• **WHAT IS EXPECTED**
According to the article below on Downtown LA's office market, which company bought Union Bank Plaza for $110 million? Please give only its name.

• **GIVEN PASSAGE**

━━━━━━━━

Doomsday for Downtown LA’s office market

Landlords are reckoning with offices losing over half their value

(Photo-illustration by Steven Dilakian/The Real Deal; images via Istock)
(Photo-illustration by Steven Dilakian/The Real Deal; images via Istock)

The building was an office buyer’s dream. 

In 2010, Union Bank Plaza, next to the 110 freeway on the edge of Downtown Los Angeles’ financial district, had “all the characteristics investors want,” JLL broker David Doupe said at the time. “A strong rent roll, high credit tenancy and long-term leases in a market with high barriers to entry.” 

How things have changed. The tower is now about 40 percent vacant. This past March, New York-based investor Joel Schreiber’s Waterbridge Capital picked up Union Bank Plaza for $110 million — about half what seller KBS bought it for in 2010.  

The qualities that once made top-tier office buildings in Downtown L.A. like Union Bank Plaza attractive to investors have been lost. About a third of the submarket’s office space is vacant, and more tenants are becoming commitment-phobes, averse to signing long-term leases. Meanwhile, landlords are struggling with higher debt payments due to rising interest rates.

━━━━━━━━

• **THE DATA**
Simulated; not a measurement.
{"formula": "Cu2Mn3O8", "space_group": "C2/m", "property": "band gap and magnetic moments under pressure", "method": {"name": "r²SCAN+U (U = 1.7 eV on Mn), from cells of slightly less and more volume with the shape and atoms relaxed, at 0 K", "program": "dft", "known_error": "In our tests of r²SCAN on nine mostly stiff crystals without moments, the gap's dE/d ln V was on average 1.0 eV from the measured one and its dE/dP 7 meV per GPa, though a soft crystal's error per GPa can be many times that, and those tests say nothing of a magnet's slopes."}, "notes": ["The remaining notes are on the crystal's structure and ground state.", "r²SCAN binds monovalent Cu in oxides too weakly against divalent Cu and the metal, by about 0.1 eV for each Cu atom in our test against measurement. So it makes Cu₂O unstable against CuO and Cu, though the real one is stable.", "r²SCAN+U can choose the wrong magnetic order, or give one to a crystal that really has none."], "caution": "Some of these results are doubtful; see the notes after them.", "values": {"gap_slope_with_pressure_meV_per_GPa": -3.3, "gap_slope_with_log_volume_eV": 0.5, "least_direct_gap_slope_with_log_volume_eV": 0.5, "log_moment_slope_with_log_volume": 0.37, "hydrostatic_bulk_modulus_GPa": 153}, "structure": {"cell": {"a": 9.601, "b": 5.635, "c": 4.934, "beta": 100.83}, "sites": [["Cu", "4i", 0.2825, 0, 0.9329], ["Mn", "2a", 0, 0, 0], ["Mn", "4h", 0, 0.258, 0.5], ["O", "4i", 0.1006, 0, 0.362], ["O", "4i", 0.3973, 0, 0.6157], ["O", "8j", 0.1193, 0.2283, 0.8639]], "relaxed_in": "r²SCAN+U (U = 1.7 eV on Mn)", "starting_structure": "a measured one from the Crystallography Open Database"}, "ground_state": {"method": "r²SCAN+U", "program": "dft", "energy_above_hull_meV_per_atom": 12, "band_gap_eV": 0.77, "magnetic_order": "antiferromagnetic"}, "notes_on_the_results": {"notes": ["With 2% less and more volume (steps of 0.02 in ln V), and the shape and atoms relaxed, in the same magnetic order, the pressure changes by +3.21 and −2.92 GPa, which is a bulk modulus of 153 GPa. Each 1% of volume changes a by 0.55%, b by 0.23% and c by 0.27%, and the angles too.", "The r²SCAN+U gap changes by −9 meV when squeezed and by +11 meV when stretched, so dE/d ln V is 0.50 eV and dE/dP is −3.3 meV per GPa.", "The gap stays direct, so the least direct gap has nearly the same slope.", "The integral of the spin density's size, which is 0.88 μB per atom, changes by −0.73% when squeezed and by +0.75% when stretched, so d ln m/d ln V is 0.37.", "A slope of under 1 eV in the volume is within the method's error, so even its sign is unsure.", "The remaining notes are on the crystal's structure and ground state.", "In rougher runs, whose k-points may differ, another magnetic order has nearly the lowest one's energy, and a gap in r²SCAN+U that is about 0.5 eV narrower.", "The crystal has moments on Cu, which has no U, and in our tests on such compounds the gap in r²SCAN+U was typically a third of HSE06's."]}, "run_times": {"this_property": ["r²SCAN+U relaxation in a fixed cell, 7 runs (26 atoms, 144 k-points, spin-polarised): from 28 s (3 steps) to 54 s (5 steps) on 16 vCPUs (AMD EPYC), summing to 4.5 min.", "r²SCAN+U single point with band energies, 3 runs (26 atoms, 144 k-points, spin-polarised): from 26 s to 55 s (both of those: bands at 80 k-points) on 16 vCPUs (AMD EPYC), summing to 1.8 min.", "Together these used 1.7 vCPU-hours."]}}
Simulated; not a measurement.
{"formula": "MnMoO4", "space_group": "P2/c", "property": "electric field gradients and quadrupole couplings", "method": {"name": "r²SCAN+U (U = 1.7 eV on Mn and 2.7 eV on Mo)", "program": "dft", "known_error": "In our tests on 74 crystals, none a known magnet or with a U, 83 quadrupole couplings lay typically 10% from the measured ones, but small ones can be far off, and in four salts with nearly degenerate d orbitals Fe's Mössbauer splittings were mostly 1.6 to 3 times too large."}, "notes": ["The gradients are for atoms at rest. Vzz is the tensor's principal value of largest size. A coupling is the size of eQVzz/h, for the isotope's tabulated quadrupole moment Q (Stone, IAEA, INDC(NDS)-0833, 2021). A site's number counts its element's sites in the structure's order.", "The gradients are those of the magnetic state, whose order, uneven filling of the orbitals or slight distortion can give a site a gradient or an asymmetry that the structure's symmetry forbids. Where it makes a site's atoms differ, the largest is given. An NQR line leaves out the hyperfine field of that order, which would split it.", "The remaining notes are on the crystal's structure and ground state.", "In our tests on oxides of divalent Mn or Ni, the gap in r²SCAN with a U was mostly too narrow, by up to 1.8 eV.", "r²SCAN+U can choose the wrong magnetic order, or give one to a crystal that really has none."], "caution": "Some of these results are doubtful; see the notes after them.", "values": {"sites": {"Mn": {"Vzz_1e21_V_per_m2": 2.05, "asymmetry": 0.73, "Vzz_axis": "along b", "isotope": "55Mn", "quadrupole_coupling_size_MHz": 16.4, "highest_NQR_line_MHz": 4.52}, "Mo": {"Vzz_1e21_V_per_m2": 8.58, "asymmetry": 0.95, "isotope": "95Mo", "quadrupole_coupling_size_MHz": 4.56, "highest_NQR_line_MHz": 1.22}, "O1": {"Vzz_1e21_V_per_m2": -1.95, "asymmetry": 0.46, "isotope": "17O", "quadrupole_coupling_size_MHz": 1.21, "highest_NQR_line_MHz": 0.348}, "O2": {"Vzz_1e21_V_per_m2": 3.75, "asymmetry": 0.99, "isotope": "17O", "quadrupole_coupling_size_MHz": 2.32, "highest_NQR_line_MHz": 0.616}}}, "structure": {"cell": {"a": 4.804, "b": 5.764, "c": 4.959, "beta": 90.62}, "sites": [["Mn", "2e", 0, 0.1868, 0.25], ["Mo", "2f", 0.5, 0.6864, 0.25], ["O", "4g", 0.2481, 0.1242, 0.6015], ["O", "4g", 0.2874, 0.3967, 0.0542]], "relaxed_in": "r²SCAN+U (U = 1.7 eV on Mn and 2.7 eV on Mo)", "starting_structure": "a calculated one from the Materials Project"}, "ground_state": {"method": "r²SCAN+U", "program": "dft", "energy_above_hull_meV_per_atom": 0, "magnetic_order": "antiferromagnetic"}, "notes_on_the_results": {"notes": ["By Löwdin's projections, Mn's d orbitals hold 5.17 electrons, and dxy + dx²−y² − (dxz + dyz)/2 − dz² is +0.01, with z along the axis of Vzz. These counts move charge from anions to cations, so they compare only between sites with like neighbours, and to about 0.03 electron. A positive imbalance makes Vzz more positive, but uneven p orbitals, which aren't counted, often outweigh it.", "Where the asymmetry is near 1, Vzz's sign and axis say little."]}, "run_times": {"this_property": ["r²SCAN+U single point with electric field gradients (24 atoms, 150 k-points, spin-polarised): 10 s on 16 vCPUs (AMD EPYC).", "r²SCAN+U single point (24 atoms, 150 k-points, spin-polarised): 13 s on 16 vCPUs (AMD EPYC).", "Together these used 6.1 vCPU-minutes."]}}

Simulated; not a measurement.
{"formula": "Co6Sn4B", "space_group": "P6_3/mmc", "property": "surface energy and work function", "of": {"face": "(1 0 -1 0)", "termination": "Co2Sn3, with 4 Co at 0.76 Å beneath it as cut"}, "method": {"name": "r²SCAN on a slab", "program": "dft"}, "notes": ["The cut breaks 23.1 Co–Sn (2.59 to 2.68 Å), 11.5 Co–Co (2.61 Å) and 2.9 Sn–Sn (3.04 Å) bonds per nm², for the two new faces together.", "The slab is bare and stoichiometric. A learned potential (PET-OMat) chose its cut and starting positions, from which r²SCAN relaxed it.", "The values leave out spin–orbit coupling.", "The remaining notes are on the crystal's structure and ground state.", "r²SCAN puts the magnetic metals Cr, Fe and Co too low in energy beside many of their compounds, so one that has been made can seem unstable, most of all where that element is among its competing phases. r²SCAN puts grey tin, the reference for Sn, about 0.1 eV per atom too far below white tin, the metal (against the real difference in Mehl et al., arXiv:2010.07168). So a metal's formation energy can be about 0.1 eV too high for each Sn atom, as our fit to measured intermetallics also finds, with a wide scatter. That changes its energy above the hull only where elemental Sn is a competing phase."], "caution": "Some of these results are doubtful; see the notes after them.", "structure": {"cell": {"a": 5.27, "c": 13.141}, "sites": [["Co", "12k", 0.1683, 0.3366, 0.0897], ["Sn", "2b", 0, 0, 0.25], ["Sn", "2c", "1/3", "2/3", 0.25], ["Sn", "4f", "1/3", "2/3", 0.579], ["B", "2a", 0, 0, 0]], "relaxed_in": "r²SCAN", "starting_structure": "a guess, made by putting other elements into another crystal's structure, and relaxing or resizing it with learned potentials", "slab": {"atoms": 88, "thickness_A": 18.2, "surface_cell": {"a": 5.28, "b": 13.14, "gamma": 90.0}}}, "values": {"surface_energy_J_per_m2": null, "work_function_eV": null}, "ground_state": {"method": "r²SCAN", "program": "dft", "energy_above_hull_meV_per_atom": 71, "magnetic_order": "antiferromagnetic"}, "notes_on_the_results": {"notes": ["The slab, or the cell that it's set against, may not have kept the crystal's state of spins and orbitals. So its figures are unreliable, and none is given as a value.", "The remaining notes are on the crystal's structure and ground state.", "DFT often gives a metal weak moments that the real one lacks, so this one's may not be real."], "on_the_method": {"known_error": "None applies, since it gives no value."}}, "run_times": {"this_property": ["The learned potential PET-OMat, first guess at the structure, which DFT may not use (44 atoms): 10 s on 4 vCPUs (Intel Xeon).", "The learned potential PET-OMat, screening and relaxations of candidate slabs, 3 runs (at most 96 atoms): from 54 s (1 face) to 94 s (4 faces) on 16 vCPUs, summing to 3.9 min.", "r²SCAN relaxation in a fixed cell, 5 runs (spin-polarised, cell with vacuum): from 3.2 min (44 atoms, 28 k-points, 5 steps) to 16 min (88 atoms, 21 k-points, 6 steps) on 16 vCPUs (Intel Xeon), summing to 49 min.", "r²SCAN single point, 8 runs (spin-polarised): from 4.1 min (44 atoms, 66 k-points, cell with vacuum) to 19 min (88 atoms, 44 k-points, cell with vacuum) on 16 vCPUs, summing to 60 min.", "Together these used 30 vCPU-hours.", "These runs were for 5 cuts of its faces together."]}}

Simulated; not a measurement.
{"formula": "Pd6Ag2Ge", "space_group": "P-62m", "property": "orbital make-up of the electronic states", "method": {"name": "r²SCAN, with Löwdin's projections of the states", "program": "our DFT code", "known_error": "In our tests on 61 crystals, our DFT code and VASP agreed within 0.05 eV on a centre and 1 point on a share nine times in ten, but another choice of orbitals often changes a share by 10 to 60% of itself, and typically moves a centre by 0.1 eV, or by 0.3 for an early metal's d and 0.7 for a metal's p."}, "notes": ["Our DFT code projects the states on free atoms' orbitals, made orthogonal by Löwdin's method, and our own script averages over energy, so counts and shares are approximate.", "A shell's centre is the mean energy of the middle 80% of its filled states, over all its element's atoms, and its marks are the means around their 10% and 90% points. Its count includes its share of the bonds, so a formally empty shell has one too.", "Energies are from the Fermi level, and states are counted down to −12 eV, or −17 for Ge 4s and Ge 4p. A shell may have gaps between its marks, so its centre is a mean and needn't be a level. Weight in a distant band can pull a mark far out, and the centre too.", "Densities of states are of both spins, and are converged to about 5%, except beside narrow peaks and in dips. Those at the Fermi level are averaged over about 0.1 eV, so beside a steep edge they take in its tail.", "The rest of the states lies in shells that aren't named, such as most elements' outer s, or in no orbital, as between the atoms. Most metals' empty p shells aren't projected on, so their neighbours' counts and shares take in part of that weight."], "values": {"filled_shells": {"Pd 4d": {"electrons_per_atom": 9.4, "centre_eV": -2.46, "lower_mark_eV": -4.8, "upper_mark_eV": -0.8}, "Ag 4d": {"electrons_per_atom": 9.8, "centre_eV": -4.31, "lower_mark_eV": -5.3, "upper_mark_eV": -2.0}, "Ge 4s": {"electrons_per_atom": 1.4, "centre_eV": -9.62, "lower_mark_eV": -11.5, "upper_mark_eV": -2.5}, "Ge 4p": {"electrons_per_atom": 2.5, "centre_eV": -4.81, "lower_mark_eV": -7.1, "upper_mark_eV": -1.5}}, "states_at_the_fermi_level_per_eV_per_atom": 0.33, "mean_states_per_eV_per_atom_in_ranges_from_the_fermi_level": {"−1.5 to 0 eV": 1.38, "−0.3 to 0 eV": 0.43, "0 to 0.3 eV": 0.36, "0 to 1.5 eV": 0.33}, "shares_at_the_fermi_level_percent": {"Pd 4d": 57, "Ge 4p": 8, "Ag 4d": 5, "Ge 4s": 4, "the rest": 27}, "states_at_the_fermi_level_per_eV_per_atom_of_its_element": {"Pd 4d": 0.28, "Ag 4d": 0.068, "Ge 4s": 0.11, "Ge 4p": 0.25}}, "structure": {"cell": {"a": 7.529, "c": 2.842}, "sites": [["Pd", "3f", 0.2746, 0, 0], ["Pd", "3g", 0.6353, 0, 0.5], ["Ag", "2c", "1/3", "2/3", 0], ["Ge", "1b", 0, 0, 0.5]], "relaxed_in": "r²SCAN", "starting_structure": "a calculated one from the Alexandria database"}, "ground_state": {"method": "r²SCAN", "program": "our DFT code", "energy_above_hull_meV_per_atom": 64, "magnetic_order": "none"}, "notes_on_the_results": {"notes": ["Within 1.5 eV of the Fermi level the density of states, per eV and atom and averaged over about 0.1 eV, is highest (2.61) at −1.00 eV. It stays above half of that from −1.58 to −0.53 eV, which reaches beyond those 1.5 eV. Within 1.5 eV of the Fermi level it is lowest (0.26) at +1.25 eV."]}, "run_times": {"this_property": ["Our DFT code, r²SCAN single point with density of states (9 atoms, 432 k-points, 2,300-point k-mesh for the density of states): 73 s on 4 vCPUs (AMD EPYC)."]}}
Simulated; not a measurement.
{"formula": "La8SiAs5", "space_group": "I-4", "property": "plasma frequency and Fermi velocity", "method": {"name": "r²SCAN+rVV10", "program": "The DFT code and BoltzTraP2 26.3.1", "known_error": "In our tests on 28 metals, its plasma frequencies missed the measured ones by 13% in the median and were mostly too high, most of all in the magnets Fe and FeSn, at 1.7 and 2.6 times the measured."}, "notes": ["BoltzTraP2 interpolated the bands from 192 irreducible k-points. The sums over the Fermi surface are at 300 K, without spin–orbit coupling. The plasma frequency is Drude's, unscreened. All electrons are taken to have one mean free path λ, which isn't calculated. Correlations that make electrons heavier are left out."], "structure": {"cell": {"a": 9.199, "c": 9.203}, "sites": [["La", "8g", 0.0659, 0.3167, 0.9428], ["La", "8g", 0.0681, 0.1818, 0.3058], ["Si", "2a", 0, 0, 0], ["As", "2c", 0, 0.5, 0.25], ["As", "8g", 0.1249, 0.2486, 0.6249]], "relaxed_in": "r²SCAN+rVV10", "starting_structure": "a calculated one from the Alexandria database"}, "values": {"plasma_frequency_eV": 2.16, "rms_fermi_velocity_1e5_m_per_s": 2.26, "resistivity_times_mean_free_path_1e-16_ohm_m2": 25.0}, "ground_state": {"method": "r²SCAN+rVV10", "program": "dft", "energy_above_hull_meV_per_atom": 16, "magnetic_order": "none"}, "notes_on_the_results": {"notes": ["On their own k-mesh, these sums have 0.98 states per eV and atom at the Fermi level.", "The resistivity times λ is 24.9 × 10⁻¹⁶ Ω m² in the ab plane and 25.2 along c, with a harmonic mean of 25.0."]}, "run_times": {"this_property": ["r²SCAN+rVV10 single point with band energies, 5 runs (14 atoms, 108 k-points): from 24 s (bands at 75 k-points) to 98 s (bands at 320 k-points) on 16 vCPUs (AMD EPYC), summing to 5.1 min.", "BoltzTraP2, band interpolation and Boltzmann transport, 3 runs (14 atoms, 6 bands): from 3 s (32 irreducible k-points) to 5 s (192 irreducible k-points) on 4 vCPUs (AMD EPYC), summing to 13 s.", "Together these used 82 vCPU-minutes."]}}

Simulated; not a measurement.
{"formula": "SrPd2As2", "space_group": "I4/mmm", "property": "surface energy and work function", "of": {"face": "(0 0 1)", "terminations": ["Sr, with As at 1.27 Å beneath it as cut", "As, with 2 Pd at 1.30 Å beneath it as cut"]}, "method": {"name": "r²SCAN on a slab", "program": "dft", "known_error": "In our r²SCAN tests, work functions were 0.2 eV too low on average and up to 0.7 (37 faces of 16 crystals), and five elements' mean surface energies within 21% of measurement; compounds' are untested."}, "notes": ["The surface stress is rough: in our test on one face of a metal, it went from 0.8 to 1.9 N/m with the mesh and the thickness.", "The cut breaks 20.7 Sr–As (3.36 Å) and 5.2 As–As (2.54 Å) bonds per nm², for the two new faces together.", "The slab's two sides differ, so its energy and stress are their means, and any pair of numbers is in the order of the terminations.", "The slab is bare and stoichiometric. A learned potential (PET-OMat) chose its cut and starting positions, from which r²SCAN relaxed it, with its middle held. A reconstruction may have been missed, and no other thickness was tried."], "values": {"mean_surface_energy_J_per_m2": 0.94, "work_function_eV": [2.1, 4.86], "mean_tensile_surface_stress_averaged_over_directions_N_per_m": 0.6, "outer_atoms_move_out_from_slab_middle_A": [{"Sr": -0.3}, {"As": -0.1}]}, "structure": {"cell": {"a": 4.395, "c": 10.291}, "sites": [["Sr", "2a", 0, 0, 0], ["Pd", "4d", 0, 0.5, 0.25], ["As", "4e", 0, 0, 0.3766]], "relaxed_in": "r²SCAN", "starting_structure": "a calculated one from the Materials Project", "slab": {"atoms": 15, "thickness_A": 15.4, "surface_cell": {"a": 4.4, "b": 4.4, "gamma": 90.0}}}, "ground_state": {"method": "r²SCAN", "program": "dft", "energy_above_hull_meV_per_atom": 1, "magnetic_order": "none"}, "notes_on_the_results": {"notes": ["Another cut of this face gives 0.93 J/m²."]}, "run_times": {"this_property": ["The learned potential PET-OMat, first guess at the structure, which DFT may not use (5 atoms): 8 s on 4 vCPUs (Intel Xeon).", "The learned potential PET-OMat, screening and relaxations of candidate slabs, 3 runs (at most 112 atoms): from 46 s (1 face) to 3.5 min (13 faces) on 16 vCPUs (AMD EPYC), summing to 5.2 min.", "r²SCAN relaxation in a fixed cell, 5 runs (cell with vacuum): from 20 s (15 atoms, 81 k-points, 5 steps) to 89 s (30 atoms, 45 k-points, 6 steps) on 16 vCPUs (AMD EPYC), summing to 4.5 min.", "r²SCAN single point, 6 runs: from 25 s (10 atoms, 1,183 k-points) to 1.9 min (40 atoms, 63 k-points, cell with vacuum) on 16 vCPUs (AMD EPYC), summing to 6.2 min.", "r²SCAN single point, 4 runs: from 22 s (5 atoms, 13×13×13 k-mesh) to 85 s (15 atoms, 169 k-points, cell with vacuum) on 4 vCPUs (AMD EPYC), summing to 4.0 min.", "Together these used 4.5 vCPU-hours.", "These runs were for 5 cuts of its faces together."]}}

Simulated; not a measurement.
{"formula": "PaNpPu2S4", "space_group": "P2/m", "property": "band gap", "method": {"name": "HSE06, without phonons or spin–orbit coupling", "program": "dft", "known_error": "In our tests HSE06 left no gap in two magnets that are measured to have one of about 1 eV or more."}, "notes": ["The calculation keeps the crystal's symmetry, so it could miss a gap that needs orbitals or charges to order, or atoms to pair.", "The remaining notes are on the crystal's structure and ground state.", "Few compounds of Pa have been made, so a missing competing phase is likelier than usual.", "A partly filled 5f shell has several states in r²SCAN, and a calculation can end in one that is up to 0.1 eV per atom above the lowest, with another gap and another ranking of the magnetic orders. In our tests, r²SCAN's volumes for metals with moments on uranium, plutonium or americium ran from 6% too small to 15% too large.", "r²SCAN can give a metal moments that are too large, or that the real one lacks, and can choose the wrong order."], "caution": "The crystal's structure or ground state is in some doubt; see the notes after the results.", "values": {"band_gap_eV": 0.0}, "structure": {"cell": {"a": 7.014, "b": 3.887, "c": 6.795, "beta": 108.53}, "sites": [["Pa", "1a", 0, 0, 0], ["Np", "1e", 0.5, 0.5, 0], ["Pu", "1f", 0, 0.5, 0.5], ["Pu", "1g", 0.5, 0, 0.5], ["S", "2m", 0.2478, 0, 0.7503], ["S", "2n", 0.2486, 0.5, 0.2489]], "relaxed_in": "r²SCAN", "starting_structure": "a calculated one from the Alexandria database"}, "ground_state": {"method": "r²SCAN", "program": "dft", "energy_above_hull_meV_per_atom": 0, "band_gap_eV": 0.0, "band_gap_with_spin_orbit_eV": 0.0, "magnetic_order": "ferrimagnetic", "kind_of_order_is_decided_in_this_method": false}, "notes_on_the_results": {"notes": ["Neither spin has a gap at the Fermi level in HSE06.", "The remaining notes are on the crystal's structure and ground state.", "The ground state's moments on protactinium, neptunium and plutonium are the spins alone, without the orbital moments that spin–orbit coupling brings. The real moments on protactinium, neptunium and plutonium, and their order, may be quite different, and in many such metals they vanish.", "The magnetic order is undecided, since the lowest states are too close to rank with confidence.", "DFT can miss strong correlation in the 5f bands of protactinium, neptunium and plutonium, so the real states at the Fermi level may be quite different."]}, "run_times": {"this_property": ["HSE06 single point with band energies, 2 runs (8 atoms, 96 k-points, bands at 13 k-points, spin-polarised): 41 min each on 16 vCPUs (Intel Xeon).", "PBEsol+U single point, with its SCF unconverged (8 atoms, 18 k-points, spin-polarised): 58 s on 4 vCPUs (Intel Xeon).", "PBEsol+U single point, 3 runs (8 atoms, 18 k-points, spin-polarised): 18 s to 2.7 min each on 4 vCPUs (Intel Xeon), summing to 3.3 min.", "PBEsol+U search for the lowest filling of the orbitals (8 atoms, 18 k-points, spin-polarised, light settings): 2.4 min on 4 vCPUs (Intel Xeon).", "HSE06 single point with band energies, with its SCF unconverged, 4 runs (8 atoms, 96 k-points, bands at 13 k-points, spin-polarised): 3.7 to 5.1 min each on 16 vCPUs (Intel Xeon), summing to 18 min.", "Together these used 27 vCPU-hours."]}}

━━━━━━━━

• **COMPLETED TASK**
Waterbridge Capital